▶ TASK STATEMENT:
Where a line of the listing below holds "VASP", add it to the tally; give only the final number.

▶ RECORDED DATA:
Relaxed structures: TaWCr2P4

Hydrostatic pressure was applied to TaWCr2P4. The atoms and the lattice relaxed at each pressure.

TaWCr2P4 (Amm2), relaxed in rSCAN (VASP):
{"group": "Amm2", "cell": {"a": 3.158, "b": 6.258, "c": 11.047}, "sites": [["Cr", "2b", 0.5, 0, 0.2521], ["Cr", "2b", 0.5, 0, 0.7519], ["P", "4d", 0, 0.2478, 0.8253], ["P", "4e", 0.5, 0.2439, 0.0921], ["Ta", "2a", 0, 0, 0.497], ["W", "2a", 0, 0, 0.9976]]}

TaWCr2P4 (Amm2), relaxed in rev-vdW-DF2 (CP2K):
{"group": "Amm2", "cell": {"a": 3.168, "b": 6.299, "c": 11.058}, "sites": [["Cr", "2b", 0.5, 0, 0.2522], ["Cr", "2b", 0.5, 0, 0.7519], ["P", "4d", 0, 0.248, 0.8254], ["P", "4e", 0.5, 0.2444, 0.0919], ["Ta", "2a", 0, 0, 0.4972], ["W", "2a", 0, 0, 0.9975]]}

TaWCr2P4 (Amm2), at 3 GPa, relaxed in r2SCAN (VASP):
{"group": "Amm2", "cell": {"a": 3.146, "b": 6.246, "c": 11.002}, "sites": [["Cr", "2b", 0.5, 0, 0.252], ["Cr", "2b", 0.5, 0, 0.7519], ["P", "4d", 0, 0.248, 0.8251], ["P", "4e", 0.5, 0.2442, 0.0923], ["Ta", "2a", 0, 0, 0.497], ["W", "2a", 0, 0, 0.9976]]}

TaWCr2P4 (Amm2), at 3 GPa, relaxed in PBEsol (VASP):
{"group": "Amm2", "cell": {"a": 3.12, "b": 6.244, "c": 10.889}, "sites": [["Cr", "2b", 0.5, 0, 0.2519], ["Cr", "2b", 0.5, 0, 0.7518], ["P", "4d", 0, 0.2482, 0.8246], ["P", "4e", 0.5, 0.2446, 0.0929], ["Ta", "2a", 0, 0, 0.4972], ["W", "2a", 0, 0, 0.9973]]}

TaWCr2P4 (Amm2), at 3 GPa, relaxed in rSCAN (VASP):
{"group": "Amm2", "cell": {"a": 3.14, "b": 6.244, "c": 10.983}, "sites": [["Cr", "2b", 0.5, 0, 0.252], ["Cr", "2b", 0.5, 0, 0.7519], ["P", "4d", 0, 0.2479, 0.8251], ["P", "4e", 0.5, 0.2441, 0.0923], ["Ta", "2a", 0, 0, 0.497], ["W", "2a", 0, 0, 0.9976]]}

TaWCr2P4 (Amm2), at 3 GPa, relaxed in rev-vdW-DF2 (CP2K):
{"group": "Amm2", "cell": {"a": 3.15, "b": 6.283, "c": 10.991}, "sites": [["Cr", "2b", 0.5, 0, 0.2521], ["Cr", "2b", 0.5, 0, 0.7519], ["P", "4d", 0, 0.2481, 0.8252], ["P", "4e", 0.5, 0.2446, 0.0921], ["Ta", "2a", 0, 0, 0.4972], ["W", "2a", 0, 0, 0.9974]]}

TaWCr2P4 (Amm2), at 6 GPa, relaxed in r2SCAN (VASP):
{"group": "Amm2", "cell": {"a": 3.129, "b": 6.232, "c": 10.94}, "sites": [["Cr", "2b", 0.5, 0, 0.252], ["Cr", "2b", 0.5, 0, 0.7519], ["P", "4d", 0, 0.248, 0.825], ["P", "4e", 0.5, 0.2444, 0.0925], ["Ta", "2a", 0, 0, 0.497], ["W", "2a", 0, 0, 0.9975]]}

TaWCr2P4 (Amm2), at 6 GPa, relaxed in PBEsol (VASP):
{"group": "Amm2", "cell": {"a": 3.103, "b": 6.231, "c": 10.833}, "sites": [["Cr", "2b", 0.5, 0, 0.2519], ["Cr", "2b", 0.5, 0, 0.7519], ["P", "4d", 0, 0.2482, 0.8245], ["P", "4e", 0.5, 0.2448, 0.0931], ["Ta", "2a", 0, 0, 0.4972], ["W", "2a", 0, 0, 0.9973]]}

TaWCr2P4 (Amm2), at 6 GPa, relaxed in rSCAN (VASP):
{"group": "Amm2", "cell": {"a": 3.123, "b": 6.231, "c": 10.923}, "sites": [["Cr", "2b", 0.5, 0, 0.2519], ["Cr", "2b", 0.5, 0, 0.7519], ["P", "4d", 0, 0.248, 0.825], ["P", "4e", 0.5, 0.2443, 0.0925], ["Ta", "2a", 0, 0, 0.497], ["W", "2a", 0, 0, 0.9975]]}

TaWCr2P4 (Amm2), at 6 GPa, relaxed in rev-vdW-DF2 (CP2K):
{"group": "Amm2", "cell": {"a": 3.132, "b": 6.268, "c": 10.929}, "sites": [["Cr", "2b", 0.5, 0, 0.252], ["Cr", "2b", 0.5, 0, 0.7519], ["P", "4d", 0, 0.2482, 0.8251], ["P", "4e", 0.5, 0.2447, 0.0923], ["Ta", "2a", 0, 0, 0.4972], ["W", "2a", 0, 0, 0.9974]]}

TaWCr2P4 (Amm2), at 9 GPa, relaxed in r2SCAN (VASP):
{"group": "Amm2", "cell": {"a": 3.113, "b": 6.219, "c": 10.882}, "sites": [["Cr", "2b", 0.5, 0, 0.2519], ["Cr", "2b", 0.5, 0, 0.7519], ["P", "4d", 0, 0.2481, 0.8248], ["P", "4e", 0.5, 0.2445, 0.0927], ["Ta", "2a", 0, 0, 0.497], ["W", "2a", 0, 0, 0.9975]]}

TaWCr2P4 (Amm2), at 9 GPa, relaxed in PBEsol (VASP):
{"group": "Amm2", "cell": {"a": 3.087, "b": 6.219, "c": 10.776}, "sites": [["Cr", "2b", 0.5, 0, 0.2518], ["Cr", "2b", 0.5, 0, 0.7519], ["P", "4d", 0, 0.2483, 0.8243], ["P", "4e", 0.5, 0.2449, 0.0933], ["Ta", "2a", 0, 0, 0.4972], ["W", "2a", 0, 0, 0.9973]]}

TaWCr2P4 (Amm2), at 9 GPa, relaxed in rSCAN (VASP):
{"group": "Amm2", "cell": {"a": 3.107, "b": 6.219, "c": 10.866}, "sites": [["Cr", "2b", 0.5, 0, 0.2518], ["Cr", "2b", 0.5, 0, 0.7519], ["P", "4d", 0, 0.248, 0.8248], ["P", "4e", 0.5, 0.2445, 0.0927], ["Ta", "2a", 0, 0, 0.497], ["W", "2a", 0, 0, 0.9975]]}

TaWCr2P4 (Amm2), at 9 GPa, relaxed in rev-vdW-DF2 (CP2K):
{"group": "Amm2", "cell": {"a": 3.115, "b": 6.254, "c": 10.869}, "sites": [["Cr", "2b", 0.5, 0, 0.252], ["Cr", "2b", 0.5, 0, 0.7519], ["P", "4d", 0, 0.2482, 0.8249], ["P", "4e", 0.5, 0.2448, 0.0925], ["Ta", "2a", 0, 0, 0.4972], ["W", "2a", 0, 0, 0.9974]]}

▶ YOUR RESPONSE:
10